- IRS New Withholding Rules for Payments to Foreign Entities and Individuals
- May 5, 2003 | Author: Duane E. Schroeder
- Law Firm: Fredrikson & Byron, P.A. - Minneapolis Office
On January 1, 2001, new regulations for withholding and information reporting under Sections 1441 and 1442 of the Internal Revenue Code became effective. These regulations state that every individual, partnership, corporation, nonprofit organization or other entity that makes, receives or processes a taxable U.S. payment to a non-U.S. individual or entity (including some U.S. branches of foreign banks and insurance companies) has reporting responsibilities, regardless of whether they are the beneficial owner of a payment. Failure to withhold can result in penalties and/or liability for the amount not withheld. This article summarizes the most important part of the more than 120 pages of new regulations as they relate to the payers' responsibilities under the Internal Revenue Code and applicable bilateral income Tax Treaties.

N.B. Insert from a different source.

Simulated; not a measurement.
{"material": "amorphous Ta₀.₇P₀.₃O₂.₅ on InGaSb₂", "family": "amorphous insulators on silicon, germanium and other cubic channels", "design": {"channel": "InGaSb2", "host": "Ta", "guest": "P", "share": 0.3, "nitrogen": 0}, "what": "one periodic stack of amorphous Ta₀.₇P₀.₃O₂.₅ and InGaSb₂(001), with two interfaces", "formula": "Ga24In24Ta32O127P14Sb40", "method": "A stack is periodic, with two abrupt interfaces on InGaSb₂(001), and has no native oxide, interlayer, hydrogen or fixed charge. Both of the channel's faces end in Ga and In. The insulator has just enough extra anions to take the electrons of the faces' cut bonds. The channel is an unstrained, ordered cell of eight atoms, and not a random alloy. The insulator was melted and quenched between the faces by the learned potential PET-MAD, with every mass set to 25 u, under restraints that keep the channel whole, its back bonds free of anions, the anions apart and the film unpolarised. Then r²SCAN relaxed it for up to about eight steps at one k-point, with the channel's inner planes held, and lined up the two sides by the potentials at their atoms. The insulator's edges are medians over 6 cells of the glass alone, which PET-MAD quenched and r²SCAN relaxed. They are from PBE0 with 1/ε∞ of exact exchange, in one snapshot of PET-MAD's zero-point and 300 K vibrations. The channel's edges are HSE06's at r²SCAN's lattice, with the valence edge raised as spin–orbit coupling raises r²SCAN's. The code is our DFT code, but for 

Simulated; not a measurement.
{"formula": "LiAuF5", "space_group": "P-1", "property": "relaxed structure and formation energy", "method": {"name": "r²SCAN", "program": "our DFT code", "known_error": "On oxides and halides in our tests, it missed measured formation enthalpies by 0.07 eV per atom and volumes by 1% on average. Its competing phases and elements may have used any of our builds. Put on one zero, their energies agreed within 0.13 meV per atom in nine of ten, but about one magnetic run in fifty ended in another state."}, "notes": ["DFT took every step of the relaxation. No distortion of lower symmetry was looked for, except any that an order of spins or orbitals brings, so the crystal may be unstable against one.", "The values with spin–orbit coupling rest on a further run, with no atom moved. All the others leave it out. In our tests on six compounds, our DFT code and VASP differed by 0.01 eV per atom on average in the coupling's effect on the formation energy.", "The hull is built from a list of measured and predicted phases of these elements, in the same method. Most of those were relaxed by a learned potential and then loosely by DFT, which in a few left the potential's cell as it was.", "In our tests the cohesive energies of 22 transition metals missed by 0.4 eV per atom on average, and a compound carries its elements' errors in proportion.", "A label such as Au1 counts that element's sites, in the structure's order.", "The formation energy is relative to bcc Li, fcc Au and F₂ molecules.", "In our tests on compounds of Rh, Ir, Pd, Pt or Au with oxygen or a halogen, the gap in r²SCAN was typically 30 to 50% narrower than HSE06's, which may itself be too wide.", "With spin–orbit coupling a gap in r²SCAN is usually too narrow, so it needn't be nearer the real one than the gap without."], "caution": "Some of these results are doubtful; see the notes after them.", "values": {"formation_energy_eV_per_atom": -1.729, "energy_above_hull_meV_per_atom": 27, "cohesive_energy_eV_per_atom": 3.07, "band_gap_eV": 1.61, "gap_is_direct": false, "least_direct_gap_eV": 1.64, "density_g_per_cm3": 5.15, "volume_Å3_per_atom": 13.77, "magnetic_order": "none", "formation_energy_with_spin_orbit_eV_per_atom": -1.757, "band_gap_with_spin_orbit_eV": 1.44, "least_direct_gap_with_spin_orbit_eV": 1.44, "dimensions_of_bonding": 3, "is_polar": false, "nearest_neighbours_Å": {"Li–F": 1.84, "Au–F": 1.91}, "neighbours": {"Li": "6 F (5 at 1.84 to 2.30 and 1 at 2.61 Å) [LiF₆ octahedron, uneven bonds, angles 68 to 115°]", "Au1": "6 F at 1.91 Å [AuF₆ octahedron, angles 84 to 96°]", "Au2": "4 F at 1.93 Å [AuF₄ square]", "F1, F2 and F3": "1 Au at 1.91 to 1.93 Å and 1 Li at 1.86 to 2.06 Å", "F4": "1 Li at 1.84 Å and 1 Au at 1.93 Å", "F5": "1 Au at 1.91 Å and 2 Li at 2.30 and 2.61 Å"}, "shortest_distances_of_other_pairs_Å": {"Li–Au": 3.18, "Li–Li": 3.94}, "lowest_mixture_of_other_formulas": [{"formula": "LiAuF6", "space_group": "R-3", "share_of_atoms": 0.571, "formation_energy_eV_per_atom": -1.636, "structure_is_from": "the Materials Project"}, {"formula": "LiAuF4", "space_group": "C2/c", "share_of_atoms": 0.429, "formation_energy_eV_per_atom": -1.917, "structure_is_from": "the Materials Project"}], "energy_above_that_mixture_meV_per_atom": 27, "lower_form_from_a_second_start": {"space_group": "P-1", "cell": {"a": 5.197, "b": 5.22, "c": 7.75, "alpha": 104.69, "beta": 101.68, "gamma": 106.45}, "sites": [["Li", "2i", 0.494, 0.1833, 0.6903], ["Au", "1a", 0, 0, 0], ["Au", "1g", 0, 0.5, 0.5], ["F", "2i", 0.2703, 0.3381, 0.1858], ["F", "2i", 0.1531, 0.7864, 0.1305], ["F", "2i", 0.3513, 0.7809, 0.5206], ["F", "2i", 0.1921, 0.2997, 0.6215], ["F", "2i", 0.2593, -0.0111, 0.8575]]}}, "structure": {"cell": {"a": 5.074, "b": 5.712, "c": 7.704, "alpha": 87.35, "beta": 112.56, "gamma": 110.05}, "sites": [["Li", "2i", 0.3685, 0.0848, 0.7354], ["Au", "1a", 0, 0, 0], ["Au", "1g", 0, 0.5, 0.5], ["F", "2i", 0.0142, 0.1426, 0.2248], ["F", "2i", 0.1756, 0.7709, 0.1454], ["F", "2i", 0.2905, 0.8371, 0.556], ["F", "2i", 0.3218, 0.3765, 0.6425], ["F", "2i", 0.4037, 0.2044, 1.0272]], "relaxed_in": "r²SCAN", "before_relaxation": {"source": "a calculated one from the Alexandria database", "space_group": "P-1", "cell": {"a": 5.308, "b": 5.39, "c": 8.128, "alpha": 98.87, "beta": 107.34, "gamma": 104.75}, "sites": [["Li", "2i", 0.3963, 0.1449, 0.7383], ["Au", "1a", 0, 0, 0], ["Au", "1g", 0, 0.5, 0.5], ["F", "2i", 0.0456, 0.2568, 0.2175], ["F", "2i", 0.2071, 0.8125, 0.1473], ["F", "2i", 0.2334, 0.8617, 0.5282], ["F", "2i", 0.3292, 0.4359, 0.6521], ["F", "2i", 0.3388, 0.2076, 0.9727]]}}, "notes_on_the_results": {"notes": ["The crystal's relaxation moved far from the starting structure.", "Through its 6 F, Li shares edges with 1 Li and 2 Au, and corners with 2 Au. Through its 6 F, Au1 shares edges with 4 Li. Through its 4 F, Au2 shares corners with 4 Li.", "Started from a learned potential's guess instead, DFT relaxes the crystal into another form, with space group P-1 and 13.31 Å³ per atom, which is 9 meV per atom lower, and which the energy above the hull doesn't count.", "Neighbours in that form: Li has 6 F at 1.87 to 2.29 Å. Au1 has 6 F at 1.91 Å [AuF₆ octahedron]. Au2 has 4 F (2 at 1.92 and 2 at 1.94 Å) [AuF₄ square]. F1 and F5 have 1 Au at 1.91 Å and 1 Li at 2.19 to 2.29 Å. F2 and F4 have 1 Au at 1.91 to 1.92 Å and 1 Li at 1.87 to 2.00 Å. F3 has 1 Au at 1.94 Å and 2 Li at 1.99 and 2.00 Å. The shortest Li–Li distance is 3.11 Å and Li–Au 3.48 Å.", "The other values and the later notes are of the crystal, and not of that form.", "Another structure of this formula, one from Alexandria in space group P-1 too, lies 5 meV per atom above the crystal, which counts as a tie, and its volume is about 4% larger.", "No moments survive from a start with parallel spins.", "The band gap is indirect, from the zone-boundary point k = (−0.5, 0.5, 0.5) to a point near k = (0.14, −0.55, 0.15). The least direct gap lies at a point near k = (−0.35, 0.45, 0.04). Here k is in the reciprocal axes of the conventional cell."]}, "run_times": {"relaxation_and_ground_state": ["The learned potential PET-MAD, first guess at the structure, which DFT may not use (14 atoms): 13 s on 4 vCPUs (Intel Xeon).", "Our DFT code, r²SCAN single point, 4 runs (14 atoms): from 9 s (245 k-points) to 51 s (224 k-points) on 16 vCPUs (Intel Xeon), summing to 82 s.", "Our DFT code, r²SCAN single point (14 atoms, 32 k-points): 11 s on 4 vCPUs (Intel Xeon).", "Our DFT code, r²SCAN relaxation, 5 runs (14 atoms): from 6 s (32 k-points, 2 steps) to 20 s (120 k-points, 14 steps) on 16 vCPUs (Intel Xeon), summing to 54 s.", "Our DFT code, r²SCAN single point with band energies, 2 runs (14 atoms, 60 k-points): 6 s (bands at 62 k-points) and 8 s (bands at 191 k-points) on 16 vCPUs (Intel Xeon).", "Our DFT code, r²SCAN+SOC single point with band energies, 2 runs (14 atoms, 32 k-points): 10 s (with a search for the band edges over many further k-points) and 13 s (bands at 14 k-points) on 16 vCPUs (Intel Xeon).", "Together these used 48 vCPU-minutes."]}}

How Do the New Rules Work?
The new withholding system for payments to non-U.S. taxpayers is largely document driven and is designed to distinguish payees who beneficially own income from those who act only as intermediaries. Generally, the payer ("withholding agent") must withhold the 30% of gross due the non-U.S. payee on any amount subject to withholding, unless: (i) the payee files with the withholding agent the proper tax forms to establish whether the payee is a U.S. resident for U.S. tax purposes (or is entitled to reduced withholding requirements under a income tax treaty with the U.S.), or (ii) the foreign payee assumes responsibility for withholding as a "qualified intermediary." If the new rules are not followed, the payer must withhold at the highest rate (30% or 31%) on the gross amount.

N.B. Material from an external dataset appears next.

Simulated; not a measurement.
{"formula": "Cu2MgSiTeSe3", "space_group": "Cm", "property": "point defect", "of": {"defect": "Si vacancy"}, "method": {"name": "r²SCAN supercell at one k-point, searched from several starting structures in PBEsol, corrected for its size, and set against HSE06's band edges", "program": "VASP 6.6.1, with our DFT code for the band edges and the permittivity, and pydefect 0.10.1 for the correction"}, "notes": ["Charges from +2 to −4 were calculated, in a supercell of 48 atoms whose images lie 10.7 Å apart. There, at one mean-value k-point, away from Γ, VASP relaxed 48 defect structures with PBEsol, and then, with r²SCAN, the best at each charge that the defect held. A relaxation stops, often at its first step in the second functional, once it is predicted to gain under 4 meV more in the first or 8 meV in the second, and that gain is counted. One that runs out of steps may have up to 50 meV left. The size correction (after Kumagai and Oba) uses a static permittivity of 9.5 to 10.0 by axis.", "The remaining notes are on the crystal's structure and ground state.", "r²SCAN puts Cu's and Ag's filled d levels too high, so such a compound's gap is typically 0.6 to 1.1 eV too narrow, and can close."], "caution": "Some of these results are doubtful; see the notes after them.", "structure": {"cell": {"a": 8.221, "b": 8.182, "c": 6.846, "beta": 125.95}, "sites": [["Cu", "4b", 0, 0.2374, 0], ["Mg", "2a", 0.4959, 0, 0.4671], ["Si", "2a", 0.9797, 0, 0.4823], ["Te", "2a", 0.3571, 0, 0.7535], ["Se", "2a", 0.885, 0, 0.7397], ["Se", "4b", 0.3611, 0.2746, 0.2292]], "relaxed_in": "r²SCAN", "starting_structure": "a calculated one from the Open Quantum Materials Database"}, "values": {"host_band_gap_eV": 1.78, "stable_charges": null, "transition_levels": [{"charges": "+2/0", "above_valence_band_eV": null, "below_conduction_band_eV": null}, {"charges": "0/-1", "above_valence_band_eV": null, "below_conduction_band_eV": null}, {"charges": "-1/-2", "above_valence_band_eV": null, "below_conduction_band_eV": null}, {"charges": "-2/-3", "above_valence_band_eV": null, "below_conduction_band_eV": null}], "formation_energy_with_fermi_level_at_valence_band_top_eV": {"+2": 1.79, "+1": 2.41, "0": null, "-1": null, "-2": null, "-3": 6.08, "-4": 8.23}, "formation_energy_with_fermi_level_in_mid_gap_eV": null, "growth_for_these_energies": {"favours_the_defect": "most", "chemical_potentials_from_elements_at_0_K_eV": {"Si": -0.33}, "in_equilibrium_with": ["the phases into which the crystal would decompose, in its place", "solid Cu₄Si from our own calculations", "solid Cu₃SiSe₄ from OQMD", "solid SiSe₂ (structure by analogy)"]}, "unpaired_electrons": {"+2": 0, "0": 0, "-1": 1, "-2": 2, "-3": 1}}, "ground_state": {"method": "r²SCAN", "program": "our DFT code", "energy_above_hull_meV_per_atom": 49, "magnetic_order": "none"}, "notes_on_the_results": {"notes": ["Aligned by the mean electrostatic potential, HSE06's valence-band top lies 0.58 eV below r²SCAN's, and its conduction-band bottom 0.08 eV above r²SCAN's, whose gap is 1.12 eV with the supercell's settings. These values leave out spin–orbit coupling, which narrows the ground state's gap by 0.04 eV. Unless it is said below, a deep level stays put while those edges move, so its depth changes by that edge's shift.", "It isn't clear whether one of its orbitals shifts with a band edge from r²SCAN to HSE06, which leaves its formation energy and its level (−2/−3) unsettled.", "At a charge of −3, with one unpaired electron, its 3 nearest Se (at first 2.31 Å away) move by under 0.05 Å on average, and its nearest Te (at first 2.51 Å away) moves about 0.15 Å inwards. At a charge of −2, with two unpaired electrons and 41% of the atoms' spin on one Te, two Se and one Cu, its 3 nearest Se (at first 2.31 Å away) move by under 0.05 Å on average, and its nearest Te (at first 2.51 Å away) moves about 0.15 Å inwards. At a charge of −1, with one unpaired electron and 52% of the atoms' spin on two Se and two Cu, its 3 nearest Se (at first 2.31 Å away) move by up to 0.1 Å outwards and 0.6 Å inwards, and its nearest Te (at first 2.51 Å away) moves about 0.3 Å inwards, and one Se and one Te have formed a bond of 2.80 Å. At a charge of +2, one Te atom nearby moves 2.2 Å, into the empty site, and then has 3 Se at 2.61 to 2.66 Å.", "At a charge of 0 it or the atoms near it can rearrange, but the best such structure that was found misses being stable by 0.55 eV where it comes nearest: one Se atom nearby moves 1.5 Å towards the site, and then has 1 Se at 2.55 Å, 1 Te at 2.67 Å and 1 Mg at 2.77 Å.", "These energies put the crystal 49 meV per atom above its competing phases of other formulas, so it is taken as level with them, which narrows the chemical potentials' range or fixes them.", "The following capture's numbers are only for information, and aren't settled, since the energy of one of its two charges isn't. At a charge of −1 the defect can capture an electron from the conduction-band bottom, which frees 1.00 eV. The atoms then move, by 11.4 amu^½ Å in mass-weighted distance, and give 1.17 eV to phonons, which is more than that, so it gives off no light. Of that relaxation, 0.03 eV is the correction for the cell's size, mostly for the ions' polarisation beyond it. The motion and its forces are only those within the cell. By the forces that set off that motion, the phonons' mean energy is 11 meV, and so the Huang–Rhys factor is 103. The two states' parabolas cross 0.01 eV up, which is the classical barrier to capture without light. Any error in HSE06's gap passes into these energies.", "At a charge of +2 and 0 at least one starting structure didn't settle, or rearranged the whole cell, and is left out. At a charge of −2 or above, the vacancy's holes can bond the anions around it in many ways. So further starting structures brought those anions together, or moved one towards the empty site. The most promising new structures, if any, were also relaxed in r²SCAN, and count where it finds them clearly lower. A still lower one isn't ruled out.", "The closed shell at a charge of 0 came out unstable beside a stable open one, from whose structure it wasn't started. So a lower form or spin of it may have been missed, and its energy and levels aren't settled. That charge may be the lowest in mid-gap, so the energy there isn't settled. The closed shell at a charge of −4 didn't come out stable, but may be, since in r²SCAN the size correction and the valence-band top's move to HSE06's come to over two thirds of its level's height.", "These numbers aren't settled, and are only for information. The charges that came out stable are +2, −1, −2 and −3. With the Fermi level at the valence-band top, the formation energy came out at 3.56 eV at a charge of 0, 3.62 eV at −1 and 4.40 eV at −2. Counted from the valence-band top, the runs put the level (+2/−1) at 0.61 eV, the level (−1/−2) at 0.77 eV and the level (−2/−3) at 1.69 eV. In mid-gap the formation energy came out at 2.62 eV.", "The size correction reaches 3.9 eV, so the energy at a charge of −3 and −4 is less sure. Each charge's spin was chosen at a k-point that splits degenerate levels, and in PBEsol unless another came close there, so a higher one may be the true one. At a charge of +2 it has in effect become Te on Si's site beside a vacancy of Te. No barrier to that change was calculated, so a plain vacancy may persist, with other levels. Only the nearest neighbours are listed, so longer bonds may be left out."], "on_the_method": {"known_error": "This sort of defect wasn't checked systematically, but donors' levels deeper than 0.1 eV were 0.4 eV from measured ones on average, and anion vacancies' 0.6 eV; formation energies were 0.5 eV off for Schottky and Frenkel pairs, nearly all in halides, and a like calculation of neutral oxygen vacancies was 0.8 eV off."}}, "run_times": {"this_property": ["Our DFT code, r²SCAN single point (8 atoms, 60 k-points): 10 s on 4 vCPUs (AMD EPYC).", "Our DFT code, HSE06 single point with band energies (8 atoms, 75 k-points, bands at 4 k-points): 1.7 min on 16 vCPUs (AMD EPYC).", "Our DFT code, r²SCAN single point with band energies (8 atoms, 5×5×5 k-mesh, bands at 4 k-points): 16 s on 4 vCPUs (AMD EPYC).", "Our DFT code, r²SCAN DFPT Γ-point phonons, permittivity and Born charges with their ground state (8 atoms, 128 k-points, 432-point k-mesh for the density and further k-points of its own for the field's response): 2.3 min on 16 vCPUs (AMD EPYC).", "pydefect, finite-size charge corrections, 49 runs: 2 to 5 s each on 4 vCPUs, summing to 1.9 min.", "Its runs, timed or not, include those on the perfect crystal, and any on an element, but not those behind its hull of competing phases."]}}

Determining the Proper Tax Forms to Use
Although the new system is document intensive, it is designed to be integrated with the backup withholding requirements for U.S. citizens and residents and the domestic payment reporting system (i.e., Form 1099s). Effective January 1, 2001, forms W-8, 1001 and 4224 can no longer be used. The new form to use depends on both the type of payee and the type of income to be paid. Most must be filed every three years, and require a tax identification number (TIN). They include:
- Form W-8BEN: This can be used where the beneficial owner of the payment is claiming an exemption from withholding under: a tax treaty, the domestic "portfolio interest exemption" under Internal Revenue Code (IRC) Sections 871(h) or 881, bank deposit interest under IRC 871(i), certain U.S. source dividends paid by certain foreign corporations, and a number of other passive types of income.
- Form W-8ECI: This is used when a foreign person is claiming an exemption from withholding because the income is (or is deemed to be) effectively connected with a trade or business in the U.S. It does not need to be filed with the IRS if the beneficial owner of the U.S. source income claims an exemption from tax under an income tax treaty because the income is not attributable to a permanent establishment in the U.S.
- Form W-8IMY: This new form is for foreign intermediaries, brokers, agents, nominees, custodians, trustees or partnerships and U.S. branches of foreign banks or insurance companies, where a payment is made to the intermediary by the payer. Even though filing it will exempt the intermediary from having the 30% gross amount withheld, there still may be a withholding requirement on its subsequent payment to a non-U.S. taxpayer. Unless the intermediary is "qualified" (see below), the non-U.S. taxpayer should fill out one of the other forms listed; otherwise, the intermediary must withhold 30% (or 31% in appropriate cases) of the gross amount due the payee.
- W-8EXP: This replaces Form 8709 for foreign governments and international organizations.
- W-9: The new version of this form to obtain a TIN will contain a block to indicate the status of the payee (U.S. or foreign) and will allow a payer receiving a W-9 from a non-U.S. taxpayer to rely on it as the basis for not withholding 30% of the gross amount. This form has replaced 1078, which was used by aliens claiming residence in the United States, requesting TINs, certifications, and claims for exemption.
- Form 8233: Form 8233 is currently used by nonresident aliens to claim treaty benefits on fees paid for independent personal services. The new version will also serve nonresident aliens claiming treaty benefits for dependent personal services (e.g., a non-U.S. taxpayer who has been employed by a U.S. company as an employee, is in the U.S. for less than 183 days in a tax year or is exempt from withholding requirements under a tax treaty). Before this form is used, an employer should determine whether the person it is paying is an independent contractor or employee for tax purposes under the IRC, case law, and income tax treaty.
A payer also can avoid withholding when the foreign payee is a "qualified intermediary." This is either a foreign entity, foreign branch of a U.S. financial institution or clearing organization, a foreign financial institution, foreign clearing organization, foreign corporation asserting an exemption on behalf of its shareholders, or other person acceptable to the IRS. An agreement with the IRS must specify the certifications and documentation (Forms such as W-9, W-8ECI, etc.) on which it can rely on to determine the classification (individual, corporation, partnership) and status (U.S. or foreign) of the beneficial owners and payees who will receive the payments collected by the qualified intermediary. The required documentation may include the names and addresses of foreign customers, especially if those customers are claiming a benefit under a tax treaty. In addition, the qualified intermediary must file a Form W-8IMY, unless it meets certain procedural terms required in the agreement.
The new withholding rules affect any U.S. entity that pays foreign persons or entities or any foreign intermediary that invests foreign client funds in the U.S. If one of the new forms are not obtained from the recipient, the payee itself may be liable for the tax not withheld.